Improved global risk sentiment on Thursday – with oil prices bouncing back from multi-year lows, Russian President Vladimir Putin promising to boost gas supplies, and European stocks in positive territory – lent some support to the risk-sensitive pound.

Analysts said the prospects of an interest rate hike in Britain were also supporting the pound.

Markets have “supported the GBP against the EUR thanks to BoE hike bets despite the combination of domestic risks in the UK”, said Shaun Osborne, chief FX strategist at Scotiabank.

UniCredit Research analysts said in a note to clients that the prospect of higher rates in Britain was reducing “the downside potential” for cable as well.

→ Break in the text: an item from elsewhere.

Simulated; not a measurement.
{"formula": "MgCu2Ga", "space_group": "P6_3/mmc", "property": "electric field gradients and quadrupole couplings", "method": {"name": "r²SCAN", "program": "dft", "known_error": "In our tests on 74 crystals, 83 quadrupole couplings of various elements lay typically 10% from the measured ones, and within 25% four times in five, though small ones can be far off."}, "notes": ["The gradients are for atoms at rest. Vzz is the tensor's principal value of largest size. A coupling is the size of eQVzz/h, for the isotope's tabulated quadrupole moment Q (Stone, IAEA, INDC(NDS)-0833, 2021)."], "caution": "Some of these results are doubtful; see the notes after them.", "values": {"sites": {"Mg": {"Vzz_1e21_V_per_m2": -0.76, "asymmetry": 0.0, "isotope": "25Mg", "quadrupole_coupling_size_MHz": 3.64, "highest_NQR_line_MHz": 1.09}, "Cu": {"Vzz_1e21_V_per_m2": -1.12, "asymmetry": 0.0, "Vzz_axis": "along c (along its bonds to Cu and Mg)", "isotope": "63Cu", "quadrupole_coupling_size_MHz": 5.96, "highest_NQR_line_MHz": 2.98}, "Ga": {"Vzz_1e21_V_per_m2": 13.0, "asymmetry": 0.0, "isotope": "69Ga", "quadrupole_coupling_size_MHz": 53.6, "highest_NQR_line_MHz": 26.8}}}, "structure": {"cell": {"a": 4.133, "c": 7.926}, "sites": [["Mg", "2c", "1/3", "2/3", 0.25], ["Cu", "4f", "1/3", "2/3", 0.5832], ["Ga", "2a", 0, 0, 0]], "relaxed_in": "r²SCAN", "starting_structure": "a guess, made by putting other elements into another crystal's structure, and relaxing or resizing it with learned potentials"}, "ground_state": {"method": "r²SCAN", "program": "dft", "energy_above_hull_meV_per_atom": 29, "magnetic_order": "none"}, "notes_on_the_results": {"notes": ["By Löwdin's projections, Cu's d orbitals hold 9.77 electrons, and dxy + dx²−y² − (dxz + dyz)/2 − dz² is −0.03, with z along the axis of Vzz. These counts move charge from anions to cations, so they compare only between sites with like neighbours, and to about 0.03 electron. A positive imbalance makes Vzz more positive, but uneven p orbitals, which aren't counted, often outweigh it.", "At Mg and Ga, a coarser mesh of k-points may change the gradient by up to a quarter, or by 0.04 × 10²¹ V/m² where it is small.", "The remaining notes are on the crystal's structure and ground state.", "Learned potentials relaxed some other structures of this formula and put them higher, and DFT didn't calculate them, so one may still be lower."]}, "run_times": {"this_property": ["r²SCAN single point with electric field gradients (8 atoms, 4,400 k-points): 11 s on 16 vCPUs (AMD EPYC).", "r²SCAN single point with electric field gradients (8 atoms, 2,048 k-points): 29 s on 4 vCPUs (AMD EPYC).", "r²SCAN single point (8 atoms, 1,008 k-points): 24 s on 4 vCPUs (AMD EPYC).", "Together these used 6.5 vCPU-minutes."]}}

Markets currently expect a 15 basis point rate rise in December and additional hikes in 2022.

Analysts have also flagged that sterling has reacted very little to renewed post-Brexit uncertainties and problems with the trading situation of Northern Ireland.

The British currency rose 0.2% versus a weaker dollar to $1.3606 at 1200 GMT., after marching on Wednesday towards a December 2020 low touched last week amid a sharp rise in energy prices.

It edged 0.1% higher versus the euro to 85.00 pence.

Meanwhile, energy regulator Ofgem said more British energy suppliers could go bust as high wholesale energy prices are set to continue.

Data from mortgage lender Halifax showed that British house prices rose by the most in almost 15 years in September ahead of the end of a tax break for house buyers and they were expected to continue their climb to new record high levels.